They don’t have the budget to actually increase wages. And for that reason, they’re asking more on the side of the consumer by increasing the accessibility of being able to pay tips electronically.

Valerie Campodall’Orto, a server, says:

For any restaurant, whether it’s a mom-and-pop, or a corporate chain, being able to pay a server $50 an hour, that’s just not feasible. That would end up coming back on the consumer, and they wouldn’t be eating out as much to make up for the wage an employer would have to pay.

While it’s true that your tips go directly towards the people serving you, it’s worth thinking about the higher-order effects of tipping culture. If, instead of asking for tips more aggressively, businesses had simply increased their prices, they would still be able to afford paying their workers. That’s what has happened in Europe, where a survey showed that 79% of people don’t know what a tipping screen is.

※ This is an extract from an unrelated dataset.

Computed values

Task: estimate the HSE06 hybrid DFT result for MgZn<sub>4</sub>Se<sub>2</sub>STe<sub>2</sub> (space group Cm, monoclinic).
Answer: highest zone-centre vibration of the computed cell 332.9 cm⁻¹ and energy of mixing from MgZn4Se3Te2 and MgZn4S3Te2 in the Cm structure 2.161 meV/atom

As a thought experiment, let’s consider two very similar shops. Shop A sells a turkey sandwich for $10 and doesn’t ask for tips. Everyone who buys a turkey sandwich here pays $10. Shop B, however, sells the same sandwich for $8 but asks you for a tip, with the default options being $1, $2, and $3. The average tip is $2, but some tip $3 and others don’t tip at all. Over the course of a day, both shops sell 100 turkey sandwiches each, bringing in $1,000 of revenue, and thus they’re able to pay their workers the same amount.

Who wins in this scenario? It’s not the shop—they made the same revenue and incurred the same costs—and it’s also not the workers, since both shops were able to pay their workers the same wages out of identical profit margins. In fact, it’s people who tip less than average that come out ahead! By voluntarily paying a greater share of a business’s labor costs, those who tip more subsidize meals for those who tip less or not at all.

While it’s true that with our current system, customary tips are an essential part of many service workers’ income, tipping culture comes at a big cost: price transparency. Americans are used to the experience of sitting down at a restaurant, reading one price on the menu, being charged that price plus tax at the end of their meal, and then paying their server’s wages separately on top. There’s a reason the rest of the world thinks this is madness: it is! And businesses want more of this madness, not less!

Sadly, the ship has sailed for resisting the endemic spread of tipping culture. Square, Toast, Clover and friends successfully demonstrated that most people can be shamed into paying an extra 10–20% with a simple screen. Any business that doesn’t adopt these tablets will drive customers away with higher menu prices.

At the end of the day, we’ve ended up with a more awkward and uncomfortable culture. People are no longer sure when and how much they should tip. We can no longer just get a cup of coffee or a quick bite without being confronted with social pressure and guilt to pay more.

As one Hacker News commenter put it:

Just tell us the fucking price.

No fees. No tips. No taxes. No special assessments. I don’t care about your costs.